The original decree barred people from seven Muslim-majority countries from traveling to the United States for 90 days, as well as all refugees for 120 days. Refugees from Syria were banned indefinitely.
According to the UN refugee official, the people encountered on the US-Canada border in recent days “are middle-to-upper class, well-educated, knowing what they were doing after having well-prepared their trip.”
“Most of them were in transit in the United States, coming from their country of origin with, for various reasons, a valid visa for the United States,” Beuze said.
Whether from Sudan, Syria, Turkey or Yemen, most are families and “above all people who had a good reason to leave their country with strong prospects of being recognized as refugees,” he said.

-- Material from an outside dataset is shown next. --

Within HSE, a (110)-oriented surface of AgIn4Mg5 (No. 123) (4.6 Å thick film) is found to have a mean density of states in a window of roughly ±0.2 eV centred on EF of 0.387 states/eV per atom. Within PET-OMat-S (machine-learned potential), BFe6GaIn (No. 174) is found to have an elastic-constant Debye temperature TD of 372.8 K. Ge_As in AsPdRu (No. 216) (substituted fraction x = 1/16) was studied in r²SCAN+D3(BJ)-ATM, where its mean density of states in a window of roughly ±0.4 eV centred on EF equals 0.499 states/eV per atom. Within MACE-MPA-0 (machine-learned potential), neutral Ni_Co in Co3FeNi3 (No. 176) (vs. pure elements, 28 atoms/cell) is found to have an E_form of -0.03 eV. Within HSE, a (100)-oriented surface of Co3Pd2Pt (No. 12) (10.9 Å thick film) is found to have a mean density of states in a window of roughly ±0.2 eV centred on EF of 0.387 states/eV per atom, a near-EF spin polarization of -31.99 % and a largest single-site spin moment (m_max) of 2.410 μB. Within HSE, Nb2RuIr3 (P2/m) is found to have a mean density of states in a window of roughly ±0.4 eV centred on EF of 0.326 states/eV per atom. Y3ZnGa2 (P-3m1) was studied in GGA-PBEsol, where its mean atomic volume equals 21.8 Å^3/atom. Within HSE, a (10-10)-oriented surface of Al3Ga2PtSc3 (No. 189) (11.5 Å thick film) is found to have an E_vac − EF of 3.79 eV. Within HSE, Bi_Mg in MgO3V (No. 63) (substituted fraction x = 1/6) is found to have a unit-cell parameter a of 5.296 Å, a cell length b of 10.30 Å, a c of 5.217 Å, a ⟨d⟩ from the doped site to its 5 NNs of 2.426 Å and a change in cell volume per atom of 2.687 %. A (110)-oriented surface of CrN5Ti2Zr2 (No. 107) (4.4 Å thick film) was studied in HSE (remark: not the ground state; doubtful: it includes the strain energy of another functional's geometry), where its surface energy per unit area equals 1.29 J/m^2. Within PET-OMAD-S+D3(BJ) (machine-learned potential), Li substituting for Si in FeSi-type RuSi (P213) (1 in 16) is found to have a substitutional energy of 1.73 eV. Within r²SCAN+D3(BJ), Cd substituting for Al (site 3 of 6) in Al4As3Sb (Cm) (1 in 24) (remark: doubtful) is found to have a substitutional energy of 1.22 eV. Neutral Pt_Cu (site 2 of 3) in AuCu5Pt6 (No. 71) (vs. pure elements, 36 atoms/cell) was studied in GGA-PBEsol, where its E_form equals 0.20 eV. CuTa5 (No. 2) was studied in HSE, where its calculated E_gap equals 0.00 eV. Within r²SCAN, Au3BiMg4 (No. 166) is found to have a unit-cell parameter a of 4.650 Å and a c of 25.83 Å. Al5As3GaP3 (No. 6) was studied in mTASK, where its calculated maximum bandgap in the neighbourhood of the Fermi energy equals 2.559 eV and its calculated energy separation between the highest filled and lowest empty states equals 2.559 eV. The (10-11) surface of Mg8LaSb6 (R-3) (13.3 Å film) was studied in LDA (remark: doubtful: it includes the strain energy of another functional's geometry), where its surface energy per unit area equals 0.72 J/m^2. A slab model of the (101) surface of C2NZr6 (~10 Å slab cut parallel to {301} of the tetragonal parent structure, with Ge occupying the outermost C sites) was studied in r²SCAN, where its mean density of states in a window of roughly ±0.2 eV centred on EF equals 0.838 states/eV per atom. Experimentally, F4KMn (P21/c) has an ordered moment of 3.06 μB (for Mn, low temperature, neutron diffraction). Within HSE, F4KMn (No. 14) is found to have a largest single-site spin moment (m_max) of 3.443 μB. Within r²SCAN, a (100)-oriented surface of α-Na2O4U (5.7 Å thick film) is found to have a valence band maximum below the vacuum level of 5.73 eV. Within GGA-PBEsol, neutral Va_Ag in Ag2BaF8Zn (No. 2) (vs. pure elements, 36 atoms/cell) is found to have an E_form of 1.37 eV. Within GGA-PBEsol, As_Si (site 2 of 2) in CaPd3Si2 (No. 44) (substituted fraction x = 1/12) (remark: doubtful: the result may have an error that comes from the set-up or the analysis) is found to have a ⟨d⟩ from the doped site to its 7 NNs of 2.634 Å. A (110)-oriented surface of CuPdV3 (No. 107) (4.2 Å thick film) was studied in optPBE-vdW, where its mean density of states in a window of roughly ±0.2 eV centred on EF equals 1.094 states/eV per atom. Within GGA-PBEsol, a (110) film of Ti2VSn (about 12 Å thick (on the ordered crystal's own axes)) is found to have a unit-cell parameter a of 4.662 Å, a cell length b of 6.061 Å, an average nearest-neighbour interatomic distance of 2.672 Å and a separation of the outermost nuclei along the surface normal of 10.03 Å. Pt6PdAl (P4/mmm) was studied in rVV10, where its mean density of states in a window of roughly ±0.4 eV centred on EF equals 0.938 states/eV per atom. Within r²SCAN+rVV10, Li substituting for Ge in Fe3Ge (Pm-3m) (1 in 8) is found to have a mean density of states in a window of roughly ±0.4 eV centred on EF of 0.464 states/eV per atom, a near-EF spin polarization of -7.50 % and a largest single-site spin moment (m_max) of 2.701 μB. A (110)-oriented surface of Ga4Ir2Sc3 (No. 12) (7.8 Å thick film) was studied in r²SCAN, where its E_vac − EF equals 4.26 eV. Within HSE, the (001) surface of Mg5Ga2 (C2/c) (9.1 Å film) is found to have a calculated E_gap of 0.00 eV. Within r²SCAN, Ge substituting for Si (next to 6 Ti and 3 Zr) in ZrTiSi (P31m) (1 in 9) is found to have a mean density of states in a window of roughly ±0.4 eV centred on EF of 0.688 states/eV per atom. Within HSE, a (11-20) film of Sc4Pt2CuZn (about 9 Å thick ({110} on the underlying cubic axes), with Fe for the outermost Cu) is found to have an E_vac − EF of 3.61 eV. Within r²SCAN, BaCaCu8P4 (No. 12) is found to have an avg. distance from Ba to its 20 NNs of 3.496 Å and an avg. distance from Ca to its 20 NNs of 3.481 Å. CaMgP2SeTe5 (No. 1) was studied in PBE0, where its calculated E_gap equals 2.71 eV.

Among the would-be refugees are men between 18 and 35 years old who are at risk of being called up to fight in their country of origin and “don’t want to be enlisted by the regular army or by an armed opposition.”
Thanks to information available online, almost all had “figured out themselves” how to seek asylum and did not necessarily need the help of a smuggler, he said.
Beuze suggested that the cost of clandestinely entering Canada could climb as high as Can$5,000 (US$3,800).
The uptick in migration comes as Canada faces calls for stricter border controls, in line with the “rhetoric to close borders that is being heard almost everywhere, in Europe and North America, and elsewhere,” Beuze said.
Beuze himself takes the long view on migration.
“Movements of people have always existed and will always exist,” he said, adding that often it is the only solution “when people are desperate.”